As a web worker and a qualitative data analyst, most of my time is spent analyzing written french online whether published on newspapers, forums, blogs or SNSs. As a linguist, it can be either fun, stimulative or harmful to see how the linguistic norm and the usage differ from each other. So came the idea to take a closer look at it. For this little test, I chose to make a basic lexical evaluation, for comparing the coverage of standard linguistic resources for French.

  • The data

Let's try to be representative with the data to be tested ! Well, that might be easier said than done, but let's give it a try with the following datasets :

- around 800 000 words from an online newspapers corpus on the political topicality in 2009, including both articles and user's comments ;
- over 400 000 words from a popular french forum.

In the end, the dataset contains about 1 200 000 words : this is pure raw text from the Internet, without any pre-treatment such as lemmatization, orthographic correction, case harmonization or any other mutilation of the raw text material.

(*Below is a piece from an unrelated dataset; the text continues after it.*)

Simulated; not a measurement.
{"formula": "Zn2Sn", "space_group": "Cmcm", "property": "electric field gradients and quadrupole couplings", "method": {"name": "r²SCAN", "program": "dft", "known_error": "In our tests on 74 crystals, 83 quadrupole couplings of various elements lay typically 10% from the measured ones, and within 25% four times in five, though small ones can be far off."}, "notes": ["The gradients are for atoms at rest. Vzz is the tensor's principal value of largest size. A coupling is the size of eQVzz/h, for the isotope's tabulated quadrupole moment Q (Stone, IAEA, INDC(NDS)-0833, 2021). A site's number counts its element's sites in the structure's order.", "Spin–orbit coupling is left out, which can move the gradients at and beside Sn. In our tests it moved some heavy elements' by next to nothing, and Bi's in Bi₂Se₃ by over half.", "The remaining notes are on the crystal's structure and ground state.", "r²SCAN puts grey tin, the reference for Sn, about 0.1 eV per atom too far below white tin, the metal (against the real difference in Mehl et al., arXiv:2010.07168). So a metal's formation energy can be about 0.1 eV too high for each Sn atom, as our fit to measured intermetallics also finds, with a wide scatter. That changes its energy above the hull only where elemental Sn is a competing phase."], "caution": "Some of these results are doubtful; see the notes after them.", "structure": {"cell": {"a": 3.274, "b": 12.55, "c": 5.458}, "sites": [["Zn", "4a", 0, 0, 0], ["Zn", "4c", 0, 0.3716, 0.25], ["Sn", "4c", 0, 0.6748, 0.25]], "relaxed_in": "r²SCAN", "starting_structure": "a calculated one from the Alexandria database"}, "values": {"sites": {"Zn1": {"Vzz_1e21_V_per_m2": -3.76, "asymmetry": 0.2, "Vzz_axis": "at 43° to its shortest bond (to Zn)", "isotope": "67Zn", "quadrupole_coupling_size_MHz": 11.1, "highest_NQR_line_MHz": 3.3}, "Zn2": {"Vzz_1e21_V_per_m2": -2.34, "asymmetry": 0.67, "Vzz_axis": "along c", "isotope": "67Zn", "quadrupole_coupling_size_MHz": 6.92, "highest_NQR_line_MHz": 1.93}, "Sn": {"Vzz_1e21_V_per_m2": -7.49, "asymmetry": 0.46}}}, "ground_state": {"method": "r²SCAN", "program": "dft", "energy_above_hull_meV_per_atom": 124, "magnetic_order": "none"}, "notes_on_the_results": {"notes": ["At Sn, a coarser mesh of k-points may change the gradient by up to a quarter, or by 0.04 × 10²¹ V/m² where it is small."]}, "run_times": {"this_property": ["r²SCAN single point with electric field gradients (6 atoms, 3,840 k-points): 13 s on 16 vCPUs (AMD EPYC).", "r²SCAN single point with electric field gradients (6 atoms, 1,728 k-points): 27 s on 4 vCPUs (AMD EPYC).", "Together these used 5.3 vCPU-minutes."]}}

  • The reference Linguistic Resources

Among other questionable choices, mine was to take the DELA and the Morphalou linguistic resources as a gold standard for a raw lexical comparison.

  1. The DELA dictionnary is a dictionnary of lemmas and their inflected forms for French (and also English, but obviously not used here), designed by the LIGM team from MLV University, France. This resource contains around 700 000 entries.
  2. The Morphalou lexicon is developped and maintained by the CNRTL and deeply linked to the research work from the UMR ATILF of the Nancy University, France. This resource is another reference dataset for inflected forms of the French language, and contains over 500 000 entries.

Here's how they are used by a nice little Perl script :

  1. first, the words of the raw dataset are brutally segmented to obtain one word per line in the input file ;
  2. the result is stored in a hashtable for subsequent use ;
  3. in the same way, the entries of each resource are stored in a specific hashtable, so we have all the entries from DELA in one hashtable and all the entries from Morphalou in another.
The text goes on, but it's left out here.